The lawsuit, filed by the Police Officers Research Association (PORAC) on Nov. 26 in Orange County Superior Court, alleges legal malpractice, fraud, breach of fiduciary duty, negligence, unjust enrichment and unfair business practices. It names as defendants attorneys Dieter Dammeier, Michael McGill, Peter Horton, and Kasey Sirody.
The Orange County venue was an inauspicious one for the firm. It was in Orange County where its aggressive tactics in representing law enforcement officers with regard to labor actions came under sharp scrutiny, which in turn led to the demise of the firm, which dissolved earlier this year.
As tense contract negotiations were proceeding in 2012 between the city of Costa Mesa and the Costa Mesa Police Association, the firm, which represented the union, advised members to step up pressure on the city’s elected leadership. Shortly thereafter, a private investigator under retainer by Lackie Dammeie McGill & Ethir, Christopher Lanzillo, began tailing members of the Costa Mesa City Council. On August 22, 2012, Lanzillo followed Costa Mesa Mayor Jim Righeimer to a bar, Skosh Monahan’s, owned by another city councilman, Gary Monahan. Lanzillo followed Righeimer after he left Skosh Monahan’s as the mayor drove home, and en route called 911 to report Righeimer was drunk and driving erratically. When police came to Righeimer’s home, they found that he appeared sober but subjected him to a field sobriety test, which he passed. Righeimer subsequently produced a time and date-stamped credit card receipt for two Diet Cokes he had consumed while at Skosh Monahan’s. Information then emerged that the police association had also been seeking, at Lackie Dammeier McGill & Ethir’s suggestion, to entrap Monahan and another council member, Steve Mensinger.
Soon thereafter, the Costa Mesa Police Association ended its relationship with Lackie Dammeier but not before other Orange County municipal officials, including city council members from Buena Park, Fullerton and Irvine, came forward to tell how the Upland-based firm and its clients engaged in efforts to harass them as they headed into elections and contract negotiations with their cities’ police unions, which were represented by Lackie Dammeier McGill & Ethir.
So brazen was the law firm in its pro-police union strategies that it posted on its website a political activity playbook that advised police unions on how to intimidate and twist the arms of politicians and lobby the public in a way that associates police pay raises with higher levels of public safety. In the brouhaha that ensued, Lackie Dammeier McGill & Ethir removed that posting.

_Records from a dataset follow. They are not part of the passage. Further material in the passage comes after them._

Calculated properties

Cd3Zn2S3Te2 (space group I-4m2) by PBEsol+D3 -> volume 25.6 Å³ per atom
Ge1 Hg1 Se1 (space group C2/m) by PBEsol -> formation energy -0.08 eV per atom
C$_{22}$H$_{14}$N$_2$ (space group P2$_1$/c), at 4.5 GPa by rVV10 -> lowest optical phonon at the zone centre (negative if imaginary) 56.56 cm⁻¹
Pt3 V1 (space group I4/mmm), at the lattice parameters of VRu$_3$ by optPBE-vdW -> density of states within about 0.2 eV of the Fermi level 0.970 states/eV per atom, mean Fermi velocity 3.008 10⁵ m/s
Ca1 Cu3 Pd1 Zn2 (space group Fmm2), (001)-plane biaxial strain: +1.6%, cell clamped out of plane by r2SCAN -> energy relative to the unstrained cell 5.350 meV/atom, mean in-plane stress, positive in tension 3.477 GPa
Co3 Cu1 Ta1 Ti1 (space group R3m) by PBEsol -> density of states within about 0.2 eV of the Fermi level 1.245 states/eV per atom
B2AsBi (space group R3m), -1% uniaxial strain along [11-20] by PET-MAD-S 1.6+D3(BJ) (machine-learned potential) -> volume 16.7 Å³ per atom
Co4 Hf1 In4 Pt4 Zr3 (space group P$\bar{4}$3m), uudd state by r2SCAN (remark: doubtful) -> energy relative to the parallel start -6.440 meV per Co atom
Al4 Co5 Si1 (space group P4/mmm) by HSE06 (remark: doubtful) -> formation energy -0.50 eV per atom
Hf3 Nb1 Rh6 Y2 (space group I4mm) by r2SCAN -> formation energy -0.82 eV per atom
CdMnAu2 (space group Fm-3m) by WC -> magnetic moment 1.02 μB per atom
Ag2 Br6 Mo1 (space group R$\bar{3}$) by LDA -> density of states within about 0.2 eV of the Fermi level 0.525 states/eV per atom, spin polarisation near the Fermi level 99.81 %, largest spin moment on one atom 1.730 μB
Dy1 H1 O2 (space group P2$_1$/m), at the lattice parameters of SmHO$_2$ by HSE06 -> largest spin moment on one atom 4.941 μB; vs experimental value: unstrained Dy1 H1 O2 (monoclinic, P21/m): ordered moment = 9.4 μB (for Dy, 4.2 K)
C$_2$H$_2$N$_4$O$_{12}$ (space group P2$_1$/c), (010)-plane biaxial strain: +2.4%, cell clamped out of plane by DD-RSH-CAM -> calculated band gap 9.61 eV
C3 O1 Sn4 (space group R$\bar{3}$m) by HSE06 -> volume 13.9 Å³ per atom
Se8 Sn1 Ta2 V1 (space group P3m1), uniaxially strained by -1% along [11$\bar{2}$0] by HSE06 -> magnetic moment 0.11 μB per atom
First-principles data

According to r2SCAN, an In atom (with a share of the trapped electrons; neighbours O at 2.12, 2.14, 2.27 and 2.38 Å; nearest metal Zn at 2.61 Å; 5.52 Å from the defect) at interstitial H (charge -1; as a hydroxyl; nearest metals In at 2.3 Å, Zn at 2.4 Å, Zn at 2.6 Å, In at 2.7 Å and Zn at 2.7 Å) in amorphous In-Zn oxide (In:Zn = 1:3) (remark: not checked against measurements; a learned potential made the glass; it may ionize in a larger cell; metals trap two of the electrons, and in HSE06 such forms are almost never as stable as charge +1; without the cell's charged background, about 0.2 eV higher per unit of positive charge; with the core hole its sign may differ) has an initial-state In 1s binding-energy shift (relative to its element's mean in the defect-free film) of 0.09 eV and an initial-state In 1s binding-energy shift (relative to the same atom without the defect) of -0.10 eV.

DFT results

At the r²SCAN level, Cl substituting for O (next to 4 Be) in Be3CuO4 [Amm2] (1 in 16) (remark: doubtful) shows a DOS within ~0.4 eV of E_F of 0.154 states/eV per atom and a DOS spin polarization near E_F of -85.40 %.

| Compound | Symmetry | observed | Method | Result |
|---|---|---|---|---|
| SnZn$_{2}$GeAs$_{4}$ | I$\bar{4}$, #82 | - | HSE | computed E$_{g}$^dir 0.88 eV; computed fundamental gap including spin–orbit effects 0.76 eV; computed minimum direct band gap with spin-orbit coupling 0.76 eV |
| Ti$_{2}$GaKO$_{6}$ | C2/c, #15 | - | HSE | computed E$_{g}$^dir 5.18 eV; computed fundamental gap including spin–orbit effects 5.16 eV |
| ScSbO$_{3}$ | R3m, #160 | - | r²SCAN | computed E$_{g}$^dir 4.02 eV; computed fundamental gap including spin–orbit effects 3.91 eV |
| MoBr6 | R-3 | - | HSE | computed E$_{g}$^dir 0.78 eV; computed fundamental gap including spin–orbit effects 0.60 eV; computed minimum direct band gap with spin-orbit coupling 0.60 eV |
| Al$_{3}$LaO$_{6}$ | C2/c, #15 | - | GW (G₀W₀@r2SCAN) | computed E$_{g}$^dir 6.97 eV; QP weight at the VBM 0.78; quasiparticle residue at the bottom of the conduction band 0.85; computed fundamental gap including spin–orbit effects 6.88 eV; computed minimum direct band gap with spin-orbit coupling 6.97 eV |
| Li3LaU2Se6 | C2/m | - | HSE | computed E$_{g}$^dir 0.79 eV |
| RbTlInCl6 | P312 | - | r2SCAN+rVV10 | computed E$_{g}$^dir 0.48 eV; computed fundamental gap including spin–orbit effects 0.35 eV |
| C$_{18}$H$_{34}$N$_{4}$O$_{10}$U | P$\bar{1}$, #2 | - | HSE | computed E$_{g}$^dir 3.65 eV; computed fundamental gap including spin–orbit effects 3.47 eV; computed minimum direct band gap with spin-orbit coupling 3.47 eV |
| NaSb$_{3}$F$_{10}$ | P6$_{3}$, #173 | band gap = 5.0 eV | HSE | computed E$_{g}$^dir 6.35 eV; computed fundamental gap including spin–orbit effects 6.28 eV; computed minimum direct band gap with spin-orbit coupling 6.28 eV |
| Ga$_{2}$FeAc$_{3}$O$_{9}$ | P$\bar{3}$m1, #164 | - | HSE | computed E$_{g}$^dir 3.51 eV; computed fundamental gap including spin–orbit effects 3.46 eV |
| U6O11 | Cm | - | HSE | computed E$_{g}$^dir 0.71 eV |
| Cs2(HTe)(SeH) | Pm | - | HSE | computed E$_{g}$^dir 3.46 eV; computed fundamental gap including spin–orbit effects 3.18 eV; computed minimum direct band gap with spin-orbit coupling 3.22 eV |
| NbThN$_{3}$ | Cmcm, #63 | - | HSE | computed E$_{g}$^dir 1.96 eV; computed fundamental gap including spin–orbit effects 1.97 eV; computed minimum direct band gap with spin-orbit coupling 1.98 eV |
| Ba2ZnMoO6 | Fm-3m | - | GW (G₀W₀@r2SCAN) | computed E$_{g}$^dir 3.89 eV; QP weight at the VBM 0.73; quasiparticle residue at the bottom of the conduction band 0.78; computed fundamental gap including spin–orbit effects 3.83 eV; computed minimum direct band gap with spin-orbit coupling 3.89 eV |
| C$_{13}$H$_{11}$N$_{3}$O$_{3}$ | Pc, #7 | - | HSE | computed E$_{g}$^dir 2.13 eV; computed fundamental gap including spin–orbit effects 2.08 eV |
| C28H28N2O8 | P-1 | - | r2SCAN+rVV10 | computed E$_{g}$^dir 3.12 eV |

crystal, space group, case, theory, volume [A^3/atom]
Pt3CoSi4, P21/m, +1% biaxial strain in the (010) plane, PBEsol, 14.1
Crystal, Space group, System, expt., Theory, Result
Ca₂HP, P6̄m2, at p = 6 GPa, -, DFT-r2SCAN, a 4.550 Å; c 5.313 Å; mass density 1.955 g/cm3; mean nearest-neighbour distance 2.627 Å
Sn6SiO8, P63mc, +1% uniaxial strain along [0001], "unstrained Sn6SiO8 (P63mc): a = 7.374, c = 11.96 Å (diffraction)", DFT-PBE, a 7.392 Å; c 12.18 Å; mass density 5.004 g/cm3; mean nearest-neighbour distance 1.959 Å; shortest bond length from Sn to its first coordination sphere 2.093 Å; longest Sn–X distance (X = first-shell neighbor) 2.115 Å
Computed values

formula & space group & measured & functional & remark & result \\
\hline
rutile manganese(II) fluoride & P4$_{2}$/mnm & highest zone-centre phonon 476 cm⁻¹ (rutile, single crystal, 298 K, B2g, highest Raman-active mode; infrared modes not listed, Raman scattering) & PBE0 & without LO-TO splitting & ω$_{max}$(Γ) 472 cm^-1 \\
Ba2HgS5 & Pnma & - & DFT-PBE & - & ΔH$_{f}$ -1.17 eV atom⁻¹ \\
gamma-silver tungstate & - & Ag2WO4 (phase not stated): formation enthalpy -221.2 kcal/mol (298 K) & optB86b-vdW & - & ΔH$_{f}$ -1.31 eV atom⁻¹ \\
C15 LaPt$_{2}$ & - & - & BLYP & - & ΔH$_{f}$ -1.13 eV atom⁻¹ \\
B1 tantalum carbide & - & volume 11.04 Å³/atom (diffraction) & revPBE & - & average volume per atom 11.3 A^3/atom \\
LiOH & P4/nmm & a = 3.553, c = 4.348 Å & revPBE & it relaxed far from the starting structure & lattice constant a 3.645 Å; cell parameter along the c axis 5.480 Å \\
zircon-type yttrium orthovanadate & - & size of the birefringence 0.23 (tetragonal, single crystal, at 589 nm) & DFT (r2SCAN) & of the electrons alone, at long wavelengths & Δn 0.188 \\
Ni$_{2}$MnIn & Fm$\bar{3}$m & ordered moment 0.2 μB (for Ni, 50 K, neutron powder diffraction), ordered moment 3.7 μB (for Mn, 15 K, XMCD) & HSE06+D3 & D3 may have made this false & Ni spin moment 0.95 Bohr magnetons; Mn spin moment 4.15 Bohr magnetons \\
Within DFT (r2SCAN), trigonal Ba3Pb2MgO6 [P-3m1] is found to have an energy separation between the two highest valence bands of 0.07 eV.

The Orange County District Attorney’s Office’s has opened up an investigation of Lackie, Dammeier, McGill & Ethir. On October 10, investigators with the Orange County District Attorney’s Office, assisted by Orange County Sheriff’s Department detectives and officers, served a search warrant at the 367 N 2nd Avenue Upland law office of the law firm, which at that point was in the midst of decommissioning itself and farming its cases out to various of its former partners or other law firms. Ivestigators carted off scores of boxes full of documents and other materials from the office.